The first phase of the campaign for Marja was ending. Captain Karabin had paid aggrieved shop owners $300 to $500 each for their losses to the Afghan Army’s looting.
"But I will not let myself be reduced to silence."
So we’d be better off just naming Afghanistan a protectorate and running it ourselves?
Spending a lot of money and losing lives and getting wrapped up in the opium trade, and basically relying on a miracle to see us through isn’t immoral? Is that some kind of newfangled morality brand?
It’s the morality of progressive American exceptionalism.
There’s an essay at consortiumnews.com comparing how William The Conquerer took care of the Anglo-Saxons post Hastings versus Gen. McChrystal’s war in Afghanistan.
And I wouldn’t worry about the U.S. getting involved in the opium trade, Boo. The CIA is always involved in the drug trade.
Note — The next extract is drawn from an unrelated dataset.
Simulation summary

- amorphous InGaZnO4 with a low mass density of 5.53 g cm⁻³, O atom (neighbours Ga at 1.82 Å (which has 4 O), In at 2.13 Å (3 O), In at 2.20 Å (6 O); 2.95 Å from the defect) at an O vacancy holding one H (charge -1; as H on metal; the missing O was bonded to 2 In and 1 Zn; nearest metals Zn at 1.7 Å, In at 1.7 Å, In at 2.3 Å, Zn at 3.2 Å and In at 3.3 Å): LAK on r2SCAN geometries (remark: such values missed their lab check; a learned potential made the glass; metals trap two of the electrons, and in HSE06 such forms are almost never as stable as charge +1) quadrupole coupling C_Q of ¹⁷O 5.25 MHz, field-gradient asymmetry η 0.35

You know, perhaps Afghanistan isn’t the best place to look for moral behavior. You won’t find it in the Taliban or the Karzai government or the various warlords or in the Soviet occupation, or in the al-Qaeda camps, and it doesn’t surprise me that under Bush and Cheney’s perverted leadership you don’t find it from Americans either.
But I don’t have a problem with what we’re trying to do, only in what I see as a rather hopeless task.
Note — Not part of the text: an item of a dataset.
Calculated properties

monoclinic hafnium oxide, substitutional Au impurity at the Hf site (Au_Hf), lowest-energy configuration for each charge state by DD-r²SCAN (remark: not checked against measurements) => relaxation volume in charge state +1 with the Fermi level at the valence band maximum 0.0 Å³, relaxation volume for q = +1, E_F at the CBM 1.2 Å³, slope of defect formation energy vs. (001) biaxial tensile strain, charge state +1, Fermi level at VBM 105 meV/%, formation energy change per unit tensile strain under [100] uniaxial stress, q = +1, E_F at the valence band maximum 23 meV/%
α-Al2O3 (space group R-3c), interstitial In, in the lowest form on its migration path by DFT-PBEsol (remark: a rival form or path lies close; not checked against measurements) => relaxation volume in charge state +1 with the Fermi level at the valence band maximum 28.3 Å³, relaxation volume for q = +1, E_F at the CBM 36.5 Å³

It is about what YOU do. But all Americans do is make bizarre excuses for committing mass murder . . .
And sadly it doesn’t seem to matter whether they call themselves progressives or conservatives, or liberals, or moderates, does it? American exceptionalism is alive and well throughout the socio-political spectrum.
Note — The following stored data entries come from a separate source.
## non-crystalline SiCN hydrogenated to 39 at.% H (cell formula Si₃₆N₂₂C₂₈H₅₄), reaction Si-CH3 + H2S → Si-SH + CH4 of one molecule with one Si-CH3 bond, attack on Si bonded to 2 N and 2 C, cleaving one 1.87 Å bond to C that carries 3 H and 1 Si, at 109°, 110° and 114° to that bond, site chosen for low product energy
rev-vdW-DF2 on r2SCAN+rVV10 geometries results
remark: not checked against measurements; the glass is a bond-switching model
pre-reactive complex energy relative to the separated reactants (free molecule and empty glass): -0.18 eV

## porous OSG (SiCOH) network of composition Si₂₇C₁₈O₄₅H₅₄ with three Si atoms for every two methyl groups, reaction Si-O + HF → Si-F + H-O of one molecule with one Si-O bond, site selected for a low-energy activated complex, Si–O distance 1.62 Å, first shell of 3 O and 1 C for the attacked Si and 2 Si for the leaving O, Si–O–Si = 136°
r2SCAN+rVV10 results
remark: not checked against measurements; the glass is a bond-switching model
pre-reactive complex energy relative to the separated reactants (free molecule and empty glass): -0.49 eV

I don’t suppose I need to remind anyone that Karzai is in the position he is in because the Americans put him there to act as their puppet.
And the Taliban are there because nutty Saudi princes needed something to do with all their money and Pakistan liked the free subsidized education. So what?
Everyone’s a puppet of someone. The problem goes beyond Karzai. He’s just the least objectionable of the alternatives. I don’t think there is some wonderfully enlightened leader waiting in the wings to solve the endemic corruption and brokenness of Afghan society. In fact, it’s because of this that I object to Obama’s policy. I don’t object because I think he’s engaging in imperialism, but because I don’t think we’re achieving our goals or are likely to.
“You know, perhaps Afghanistan isn’t the best place to look for moral behavior.”
One should not look elsewhere, when the lack of moral behavior has been proven to exist at home. And no, it`s not under the credenza, nor were the WMD`s.
I`d be more concerned with security & prosperity here at home, before judging the outcome of a fiasco abroad, ongoing for almost a decade & caused by professed paranoia, & the profit potential inherent in being the “winning side”, though at as slow a pace as possible.
This pace slowed down, by changing strategies, by then, assessing them, & always concluding it`s someone else`s fault.
It`s always aggrandizing to sit in judgement
Whenever the U.S. fails in one of these ventures, it is always because in some way or another, the invaded people were not “up to the task” in some way. This suggests that ultimately the failure really is the responsibility of the U.S. for not choosing countries to invade whose inhabitants are competent, sophisticated, and honest enough to cooperate effectively in their subjugation to the empire. I think the Arabs and Muslims are just too backward, primitive, and corrupt to be worth trying to conquer. Perhaps the U.S. should consider invading a part of the world that has a better class of people living in it.
Hurria,
It`s strange that you mention that.
I was wondering at that exactly, but couldn`t come up with a country that would fit the bill. I did have a word flash through my mind though.
“Autoeroticism”, except that they`ve seemed to be screwing themselves over quite satisfactorily already, as well as other countries.